▸ Instructions to follow:
Your reply must be the number of lines in the entries that hold the word "mean", and nothing else.

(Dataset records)
● ● ● ● ● ● ●

Computed values

Crystal; Symmetry; System; measured; Theory; Remark; Result
NaZn2; Fd-3m; at p = 2.5 GPa; -; DFT-PBE; doubtful; density of states within about 0.2 eV of the Fermi level 0.304 states/eV per atom
Si4C; Cm; +1% (0001) biaxial strain, out-of-plane dimension fixed; -; DFT-PBEsol; -; "density of states within about 0.2 eV of the Fermi level 0.131 states/eV per atom; energy relative to the unstrained cell 1.998 meV/atom; mean in-plane stress, positive in tension 2.162 GPa"
AgGaOS; Pmm2; -; -; DFT-PBE; -; density of states within about 0.2 eV of the Fermi level 0.110 states/eV per atom
FeCo2NiB4; Pm; +2% uniaxial strain along [010], other dimensions held; -; DFT-PBE; doubtful; density of states within about 0.2 eV of the Fermi level 0.206 states/eV per atom
Mg2TlGa; F-43m; -; -; PBEsol+D3; -; density of states within about 0.2 eV of the Fermi level 0.391 states/eV per atom
PtTl4; Im-3m; at 4 GPa; -; DFT (LDA); -; density of states within about 0.2 eV of the Fermi level 0.499 states/eV per atom
AuGaAl; F-43m; (001) plane strained biaxially by +1.5%; -; DFT-PBEsol; -; "density of states within about 0.2 eV of the Fermi level 0.295 states/eV per atom; mean Fermi velocity 11.13 10⁵ m/s; energy relative to the unstrained cell 2.271 meV/atom; mean in-plane stress, positive in tension 1.394 GPa"
RuBC; P-6m2; -; -; DFT-PBE; -; "density of states within about 0.2 eV of the Fermi level 0.731 states/eV per atom; mean Fermi velocity 3.896 10⁵ m/s; spin polarisation near the Fermi level -6.36 %; largest spin moment on one atom 0.847 μB"
Co4N; Pm-3m; +2.4% uniaxial strain along [111], other dimensions held; Co4N (Pm-3m): ordered moment 1.48 μB (film, for Co, 300 K, XMCD); DFT-PBEsol; -; "density of states within about 0.2 eV of the Fermi level 1.361 states/eV per atom; spin polarisation near the Fermi level -79.75 %; largest spin moment on one atom 1.912 μB; uniaxial stress, positive in tension 8.170 GPa"
ZrWTe8; P422; (110) plane strained biaxially by -2%; -; DFT-PBEsol; -; "density of states within about 0.2 eV of the Fermi level 0.284 states/eV per atom; energy relative to the unstrained cell 6.646 meV/atom; mean in-plane stress, positive in tension -1.842 GPa"
TaMoCo2; Cmmm; -; -; DFT-PBEsol; doubtful: the k-mesh, or the interpolation on it, may be too coarse; "density of states within about 0.2 eV of the Fermi level 0.934 states/eV per atom; mean Fermi velocity 3.947 10⁵ m/s"
VPtSi; F-43m; -; -; DFT-r2SCAN; -; "density of states within about 0.2 eV of the Fermi level 0.648 states/eV per atom; mean Fermi velocity 1.897 10⁵ m/s; spin polarisation near the Fermi level 100 %; largest spin moment on one atom 1.128 μB"
body-centered cubic Ti; -; -; -; DFT-PBE; -; "density of states within about 0.2 eV of the Fermi level 2.315 states/eV per atom; mean Fermi velocity 2.936 10⁵ m/s; energy relative to the hcp structure 111.4 meV/atom"
ordered In0.5GaAl0.5Se3; R3; +2.4% (0001) biaxial strain, out-of-plane dimension fixed; -; DFT-PBEsol; doubtful; density of states within about 0.2 eV of the Fermi level 0.019 states/eV per atom
PbSrCuO3; Imm2; -; -; PBE+rVV10L; -; density of states within about 0.2 eV of the Fermi level 0.123 states/eV per atom
SnAs2Se4; I-4m2; -; -; DFT-r2SCAN; -; density of states within about 0.2 eV of the Fermi level 0.246 states/eV per atom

● ● ● ● ● ● ●

▸ Response to the task:
7